Toy maker LEGO has once again raised the bar for the ever-increasing record title Tallest structure built with interlocking plastic bricks, having beaten their own record almost exactly a year later.
Lego Italia (Italy) built a structure in Milan that measured a soaring 35.05 m (114 ft 11 in) and required approximately 550,000 LEGO bricks to complete.
The Italian team out-built Lego Store Budapest who constructed a 34.76 m (114 ft 0.50 in) tower in Hungary last year.

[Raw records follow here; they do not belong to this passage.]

# Surrogate-model predictions for materials that may not exist (not simulated directly)

Formula; Theory; Remark; Band offset VBM(SrSn0.25Ti0.75O3) − VBM(NaTaO3) [eV]
SrSn0.25Ti0.75O3/NaTaO3 on KTaO3(001); an ML model of a dielectric-dependent hybrid with spin–orbit coupling; this method failed a lab check; 0.17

Within ML-r2SCAN, Pb$_{4}$Ge$_{3}$O$_{10}$ (I4/mmm, #139) is found to have an estimated energy gap of 1.40 eV.
Within ML-r2SCAN, CrBaSe$_{3}$ (Pbcm, #57) is found to have an estimated energy gap of 0.00 eV.
FeHfC (P$\bar{6}$2m, #189) was studied in ML-r2SCAN, where its estimated energy gap equals 0.00 eV.
PdRbTe (C2/m, #12) was studied in ML-r2SCAN, where its estimated energy gap equals 0.00 eV.
V$_{4}$CAs$_{2}$ (Pbam, #55) was studied in ML-PBEsol, where its estimated energy gap equals 0.00 eV.
Within ML-r2SCAN+U+rVV10, TaScFeO$_{5}$ (P4/nmm, #129) is found to have an estimated energy gap of 2.03 eV.
La2Zn (P-3m1) was studied in ML-optB86b-vdW, where its estimated energy gap equals 0.00 eV.
Within ML-r2SCAN, Gd$_{3}$SiMo$_{2}$S$_{8}$ (P6$_{3}$mc, #186) is found to have an estimated energy gap of 0.66 eV.
Within ML-r2SCAN+U, MnTiB$_{2}$O$_{6}$ (P$\bar{1}$, #2) is found to have an estimated energy gap of 1.92 eV.
Within ML-r2SCAN, AgRh$_{2}$La$_{4}$ (Cc, #9) is found to have an estimated energy gap of 0.00 eV.
In$_{2}$Tl$_{6}$O (Fm$\bar{3}$m, #225) was studied in ML-r2SCAN, where its estimated energy gap equals 0.00 eV.
ordered Cs$_{0.5}$K$_{0.5}$I (P4/mmm, #123) was studied in ML-r2SCAN+rVV10, where its estimated energy gap equals 4.34 eV.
A fitted model's guesses for known or invented materials (not calculations):

[ML-DFT (r2SCAN)] In-doped Al at 400 K: intergranular segregation free energy = -0.5 eV
[ML-DFT (r2SCAN)] Zn3Zr on amorphous Al2O3 (remark: a learned potential made the glass): work of separation W_sep without relaxation = 1.2 J/m2
[ML-r²SCAN+rVV10 with HSE06 band edges] P-3m1 Sc2C(0001) on Cm AlGa3N4(010) [wurtzite (11-20)] (remark: this method failed a lab check): electron barrier height = 1.2 eV
[ML-hybrid DFT (HSE06)] melt-quenched amorphous Te76Sb24 (remark: a learned potential made the glass): predicted E_gap (excl. tail states) = 1.1 eV
[ML-hybrid DFT (HSE06)] ordered Ba0.875Sr0.125O2 (space group I4/mmm, no. 139): formation enthalpy = -1.9 eV atom⁻¹
[ML-r²SCAN+rVV10] K2As2 (space group P-62m, no. 189): hole mass = 1.3 mₑ
[ML-DFT (r2SCAN)] RhBa (001) (space group Cmcm, no. 63): γ_surf = 0.6 J/m2
[ML-DFT (r2SCAN)] InPt6Mg5 (001) (space group Immm, no. 71): work function φ = 4.3 eV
compound, space group, case, theory, result
Cr₂Te₃ (dichromium tritelluride), C2/m, (001) surface plane, an ML model of the study of adsorption in HSE06+D4 (starting from r²SCAN's structures), ΔE_O* (HSE06+D4) 0.9 eV
Be₂O₂₆Ru₉Sr₉Zr₆, Pmmm, (001) surface plane, ML-RPBE, oxygen adsorption energy calculated with the RPBE functional 1.0 eV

## BaCuScSe3 (P21/m)
ML-HSEsol results
high-frequency dielectric constant: 6.7

## AgHg2AlTe4 (Cmm2)
ML-r2SCAN and r2SCAN+rVV10 results
high-frequency dielectric constant: 10

## Zn3BaO4 (#31)
ML-HSE06 results
high-frequency dielectric constant: 3.7

## CsAl2SiAgTe9 (#15)
ML-r2SCAN results
r2SCAN high-frequency relative permittivity: 7.9

## BiLi7Se2 (#194)
ML-r2SCAN results
high-frequency dielectric constant: 5.8

## AlIn2Ga9Sb12 (P-43m)
ML-HSE06 results
high-frequency dielectric constant: 14

## C8H12MgN2O8 (#14)
ML-r2SCAN results
high-frequency dielectric constant: 2.5

## CdMgH2BrCl (#129)
ML-r2SCAN and r2SCAN+rVV10 results
high-frequency dielectric constant: 3.6

## ZnTeI3 (#26)
ML-HSE06 results
high-frequency dielectric constant: 5.7

## La2Sr2O5 (P42/m)
ML-r2SCAN results
r2SCAN high-frequency relative permittivity: 3.9

## Zn3(BO3)(SbO4) (Cm)
ML-HSE06 results
high-frequency dielectric constant: 3.4

## GeSi2Se6 (#162)
ML-r2SCAN and r2SCAN+rVV10 results
high-frequency dielectric constant: 10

Neural-network predictions.

## Ca(001) on W-ended WC(0001) (tungsten carbide structure)
ML-r2SCAN+rVV10 results
remark: this method failed a lab check
work of separation (WoS): 2.0 J/m^2

## AgMg(110) deposited on V2C(111)
ML-r2SCAN+rVV10 results
remark: this method failed a lab check
work of separation (WoS): 2.3 J/m^2

## Li(110) deposited on Ta-terminated Ta2N(10−11)
ML-r2SCAN+rVV10 results
remark: this method failed a lab check
work of separation (WoS): 2.5 J/m^2

## Ru(0001) deposited on NbSi2(0001)
ML-r2SCAN+rVV10 results
remark: this method failed a lab check
work of separation (WoS): 5.3 J/m^2

## Pt(111) deposited on ε-TaN-type TaN(10−11)
ML-r2SCAN+rVV10 results
remark: this method failed a lab check
work of separation (WoS): 4.0 J/m^2

## Cu(111) deposited on O-terminated PdCoO2(0001)
ML-r2SCAN+rVV10 results
remark: this method failed a lab check
work of separation (WoS): 2.9 J/m^2

## Mo(110) on TiAl-ended Ti3AlN(001) (antiperovskite structure)
ML-r2SCAN+rVV10 results
remark: this method failed a lab check
work of separation (WoS): 4.0 J/m^2

## Pt(111) deposited on YTaO4(010)
ML-r2SCAN+rVV10 results
remark: this method failed a lab check
work of separation (WoS): 0.7 J/m^2

## CuZn(110) on SnO(001) (litharge structure)
ML-r2SCAN+rVV10 results
remark: this method failed a lab check
work of separation (WoS): 0.9 J/m^2

## TiAl(101) deposited on YB-terminated YB2(11−21)
ML-r2SCAN+rVV10 results
remark: this method failed a lab check
work of separation (WoS): 3.1 J/m^2

## Al(111) deposited on SnO2(110)
ML-r2SCAN+rVV10 results
remark: this method failed a lab check
work of separation (WoS): 1.8 J/m^2

## Cu(001) deposited on Zr-terminated SrZrO3(101)
ML-r2SCAN+rVV10 results
remark: this method failed a lab check
work of separation (WoS): 1.3 J/m^2

## Re(0001) on LaB6(111) (calcium hexaboride structure)
ML-r2SCAN+rVV10 results
remark: this method failed a lab check
work of separation (WoS): 2.9 J/m^2

## Au(111) deposited on Pd2Si(0001)
ML-r2SCAN+rVV10 results
remark: this method failed a lab check
work of separation (WoS): 2.4 J/m^2

## W(110) deposited on V-terminated VB2(0001)
ML-r2SCAN+rVV10 results
remark: this method failed a lab check
work of separation (WoS): 6.2 J/m^2

## Zr(0001) deposited on LiNbO3(11−20)
ML-r2SCAN+rVV10 results
remark: this method failed a lab check
work of separation (WoS): 3.0 J/m^2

Task: estimate the ML-r2SCAN+rVV10 result for the Co-Nb-Al compound Co2NbAl (Fm-3m).
Answer: maximum on-site magnetic moment 1.19 μB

YAsO₄ (#14) was studied in ML-PBEsol, where its estimated band gap equals 4.05 eV.
A neutral vacant O site in Sr₂MoO₄ (#139) (O-rich conditions) was studied in ML-r2SCAN, where its formation energy equals 5.38 eV.
Within ML-r2SCAN, a Cu₃Ti gate electrode on a-HfO₂, interfacial oxygen 4.5 nm⁻² (remark: a learned potential made the glass; this method failed a lab check) is found to have an effective work function of 4.18 eV.
Mg₄Fe₂Ge₄IrRu (#72) was studied in ML-r2SCAN, where its bulk modulus equals 101 GPa.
Estimates from a network trained on simulations for possibly hypothetical materials (not calculations):

Tl2Bi4Sb3Te2Se9 (Cmme), (100) surface by ML-r2SCAN -> adsorption energy E_ads of H at the r2SCAN level 0.12 eV
Rh (Fm-3m), (111) surface by ML-RPBE -> RPBE-calculated adsorption energy E_ads for OH 0.43 eV
(100) beryllium telluride surface (P4_2/mnm) by an ML model of the study of adsorption in HSE06+D4 (starting from r2SCAN's structures) -> E_ads of CO (HSE06+D4) -0.76 eV
(111) Sr3Hg4Ge3Pd2 surface (Amm2) by an ML model of the study of adsorption in HSE06+D4 (starting from r2SCAN's structures) -> E_ads of COOH (HSE06+D4) -1.41 eV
compound, space group, functional, mean electron effective mass [electron masses]
La2CdTe4, I-42d, ML-r2SCAN+rVV10, 0.54
HfO(TeO4), Pnma, ML-r2SCAN meta-GGA, 0.62
Si8H6AgN3O2, P21/c, ML-r2SCAN+rVV10, 1.43
RbZnCl3, Cmc21, ML-r2SCAN+rVV10, 0.45
Na2KPuI6, P-1, ML-r2SCAN+rVV10, 31
Bi3Au5Se2S6O4, Cmcm, ML-r2SCAN+rVV10, 0.46
Sr2LaNb4Bi3O18, C2/m, ML-r2SCAN meta-GGA, 0.78
BaRa7H4N4, C2, ML-r2SCAN meta-GGA, 0.74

Within ML-r2SCAN+rVV10 shifted to the HSE06 gap, C$_{13}$H$_{19}$ClO$_4$ in P2$_1$ is found to have an absorption coefficient at 589 nm from direct transitions of 0.0 per μm.

ordered Mg$_{0.25}$Cd$_{0.25}$Zn$_{0.5}$O in I$\bar{4}$2m was studied in ML-r2SCAN shifted to the HSE06 gap, where its absorption coefficient at 589 nm from direct transitions equals 0.1 per μm.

Estimates from a network trained on simulations for real and hypothetical materials (not first-principles results).

Ga3Pt8Zn (space group R3m, No. 160) by ML-DFT-r2SCAN → density of electronic states at ε_F 0.42 per eV per atom
Ti9Mn3Cu6Ni2 (space group Pnma, No. 62) by ML-DFT-r2SCAN → density of electronic states at ε_F 0.66 per eV per atom
Mn3Se4 (space group Cmmm) by ML-DFT-r2SCAN → density of electronic states at ε_F 0.30 per eV per atom
Mn4W (space group P21/m, No. 11) by ML-DFT-r2SCAN → density of electronic states at ε_F 0.67 per eV per atom
CrNi9Ge2 (space group P4/mmm, No. 123) by ML-DFT-r2SCAN → density of electronic states at ε_F 0.66 per eV per atom
Y2ScRh3 (space group P-3m1, No. 164) by ML-DFT-r2SCAN → density of electronic states at ε_F 0.39 per eV per atom
SrMg2Zr6 (space group P6/mmm, No. 191) by ML-DFT-r2SCAN → density of electronic states at ε_F 0.9 per eV per atom
La2LiPd4Ge3 (space group P-4m2, No. 115) by ML-DFT-r2SCAN → density of electronic states at ε_F 0.56 per eV per atom
Sr5Ti5Be3CoO14 (space group R-3, No. 148) by ML-DFT-r2SCAN → density of electronic states at ε_F 0.13 per eV per atom
ScTiAu4Al2 (space group P4/mmm, No. 123) by ML-DFT-r2SCAN → density of electronic states at ε_F 0.34 per eV per atom
Ca2Mg3Si4Sn4Pd3 (space group P-4m2, No. 115) by ML-DFT-r2SCAN → density of electronic states at ε_F 0.32 per eV per atom
Sn6PtRh2 (space group P-62m, No. 189) by ML-DFT-r2SCAN → density of electronic states at ε_F 0.39 per eV per atom
Sc2PdCo3 (space group Imm2, No. 44) by ML-DFT-r2SCAN → density of electronic states at ε_F 0.49 per eV per atom
La2Zn4Mg3Al (space group P-4m2, No. 115) by ML-DFT-r2SCAN → density of electronic states at ε_F 0.58 per eV per atom
Au5InGe (space group P4/mmm, No. 123) by ML-DFT-r2SCAN → density of electronic states at ε_F 0.33 per eV per atom
PtCrO2 (space group R-3m) by ML-r²SCAN+U → density of electronic states at ε_F 0.11 per eV per atom
NiCr2Te2 (space group Ibam, No. 72) by ML-r²SCAN+rVV10 → density of electronic states at ε_F 0.32 per eV per atom
SrMgPd2Zn (space group I-4m2) by ML-DFT-r2SCAN → density of electronic states at ε_F 0.38 per eV per atom
CaAu3Al7 (space group R-3c, No. 167) by ML-DFT-r2SCAN → density of electronic states at ε_F 0.28 per eV per atom
CoRh3Pt (space group Cmcm) by ML-DFT-r2SCAN → density of electronic states at ε_F 1.2 per eV per atom
Pd3Cu4Sn (space group P1, No. 1) by ML-DFT-r2SCAN → density of electronic states at ε_F 0.31 per eV per atom
CaFeIrGe2 (space group I-4m2, No. 119) by ML-DFT-r2SCAN → density of electronic states at ε_F 0.40 per eV per atom
Fe10B10Mo3Pd2 (space group Pbcm, No. 57) by ML-DFT-r2SCAN → density of electronic states at ε_F 0.46 per eV per atom
PrAlZn (space group P-62m) by ML-DFT-r2SCAN → density of electronic states at ε_F 0.28 per eV per atom
Sc4SnAs3 (space group Pm-3m, No. 221) by ML-DFT-r2SCAN → density of electronic states at ε_F 0.25 per eV per atom
Mg2Bi13Sb6 (space group P2/m, No. 10) by ML-r²SCAN+rVV10 → density of electronic states at ε_F 0.29 per eV per atom
DyMgAg2In2 (space group I4/mmm, No. 139) by ML-DFT-r2SCAN → density of electronic states at ε_F 0.36 per eV per atom
Cs3Nb2O7 (space group I4/mmm, No. 139) by ML-DFT-r2SCAN → density of electronic states at ε_F 0.38 per eV per atom
WNi5Pt6 (space group Cmmm, No. 65) by ML-DFT-r2SCAN → density of electronic states at ε_F 0.9 per eV per atom
ScVTe2 (space group P-3m1, No. 164) by ML-r²SCAN+rVV10 → density of electronic states at ε_F 0.31 per eV per atom
NiRuPt2 (space group Pmmm) by ML-DFT-r2SCAN → density of electronic states at ε_F 1.1 per eV per atom
SrAu2ZnSc (space group I-4m2) by ML-DFT-r2SCAN → density of electronic states at ε_F 0.7 per eV per atom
A fitted model's guesses for real and hypothetical materials:

We ran ML-r2SCAN on a-SiO₂/a-HfO₂ (oxide layer: 50% Ag + 50% Sr) (remark: a learned potential made the glass; this method failed a lab check; the HfO2 is largely crystalline) and found that its threshold-voltage change (ΔVTH) is -1.169 V. When a-SiO₂/a-HfO₂ (oxide layer: 75% Mg + 25% Pa) is calculated with ML-r2SCAN (remark: a learned potential made the glass; this method failed a lab check; the HfO2 is largely crystalline), the threshold-voltage change (ΔVTH) is -0.265 V. We ran ML-r2SCAN on a-SiO₂/a-HfO₂ (oxide layer: 75% Zr + 25% Al) (remark: a learned potential made the glass; this method failed a lab check; the HfO2 is largely crystalline) and found that its threshold-voltage change (ΔVTH) is -0.028 V. We ran ML-r2SCAN on a-SiO₂/a-HfO₂ (oxide layer: 75% Al + 25% Sr) (remark: a learned potential made the glass; this method failed a lab check; the HfO2 is largely crystalline) and found that its threshold-voltage change (ΔVTH) is -0.286 V. We ran ML-r2SCAN on a-SiO₂/a-HfO₂ (oxide layer: 75% Sm + 25% Dy) (remark: a learned potential made the glass; this method failed a lab check; the HfO2 is largely crystalline) and found that its threshold-voltage change (ΔVTH) is -0.474 V. We ran ML-r2SCAN on a-SiO₂/a-HfO₂ (oxide layer: 50% Ba + 50% V) (remark: a learned potential made the glass; this method failed a lab check; the HfO2 is largely crystalline) and found that its threshold-voltage change (ΔVTH) is -0.775 V. We ran ML-r2SCAN on a-SiO₂/a-HfO₂ (oxide layer: 75% Ti + 25% Gd) (remark: a learned potential made the glass; this method failed a lab check; the HfO2 is largely crystalline) and found that its threshold-voltage change (ΔVTH) is -0.142 V. When a-SiO₂/a-HfO₂ (oxide layer: 50% Tm + 50% Y) is calculated with ML-r2SCAN (remark: a learned potential made the glass; this method failed a lab check; the HfO2 is largely crystalline), the threshold-voltage change (ΔVTH) is -0.318 V. We ran ML-r2SCAN on a-SiO₂/a-HfO₂ (oxide layer: 50% Sc + 50% Yb) (remark: a learned potential made the glass; this method failed a lab check; the HfO2 is largely crystalline) and found that its threshold-voltage change (ΔVTH) is -0.179 V. When amorphous SiO2/HfO2 with an oxide layer of 75% P and 25% Sm is calculated with ML-r2SCAN (remark: a learned potential made the glass; this method failed a lab check; the HfO2 is largely crystalline), the threshold-voltage change (ΔVTH) is -0.457 V. When a-SiO₂/a-HfO₂ (oxide layer: 75% Cs + 25% V) is calculated with ML-r2SCAN (remark: a learned potential made the glass; this method failed a lab check; the HfO2 is largely crystalline), the threshold-voltage change (ΔVTH) is -1.718 V. When amorphous SiO2/HfO2 with an oxide layer of 50% Pa and 50% Ti, at 3.6×10¹⁴ cations/cm² is calculated with ML-r2SCAN (remark: a learned potential made the glass; this method failed a lab check; the HfO2 is largely crystalline), the threshold-voltage change (ΔVTH) is -0.150 V.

The LEGO Group donated seven euros for every centimetre of the tower that was built to a project which focuses on the protection and development of Urban Oasis, in collaboration with the World Wildlife Fund.
The event organisers were keen to demonstrate that as each of the tiny bricks were important to complete the huge structure, small actions like donating to charity are important to help build a better future.
Over the five day event 18,000 builders contributed to the towering success and the tower was visited by more than 50,000 spectators.
Many of the builders were children, since one of the main objectives of the record attempt was to inspire kids to develop their skills in creativity, imagination and learn how to to work as a team.
The tower was so high that popular Italian TV personality Alessandro Cattelan had to be lifted by a crane to place the last, history-making brick.
Following this, Guinness World Records adjudicator Lorenzo Veltri happily announced the record triumph.
Many other record-breakers have worked with LEGO – for example, one competitive record is for the Tallest structure built with interlocking plastic bricks in one minute - the record is 131 bricks tall, built by Andy Parsons (UK). Recently at Brick 2014 in London, children contributed to a new record for the Largest LEGO® Minecraft diorama.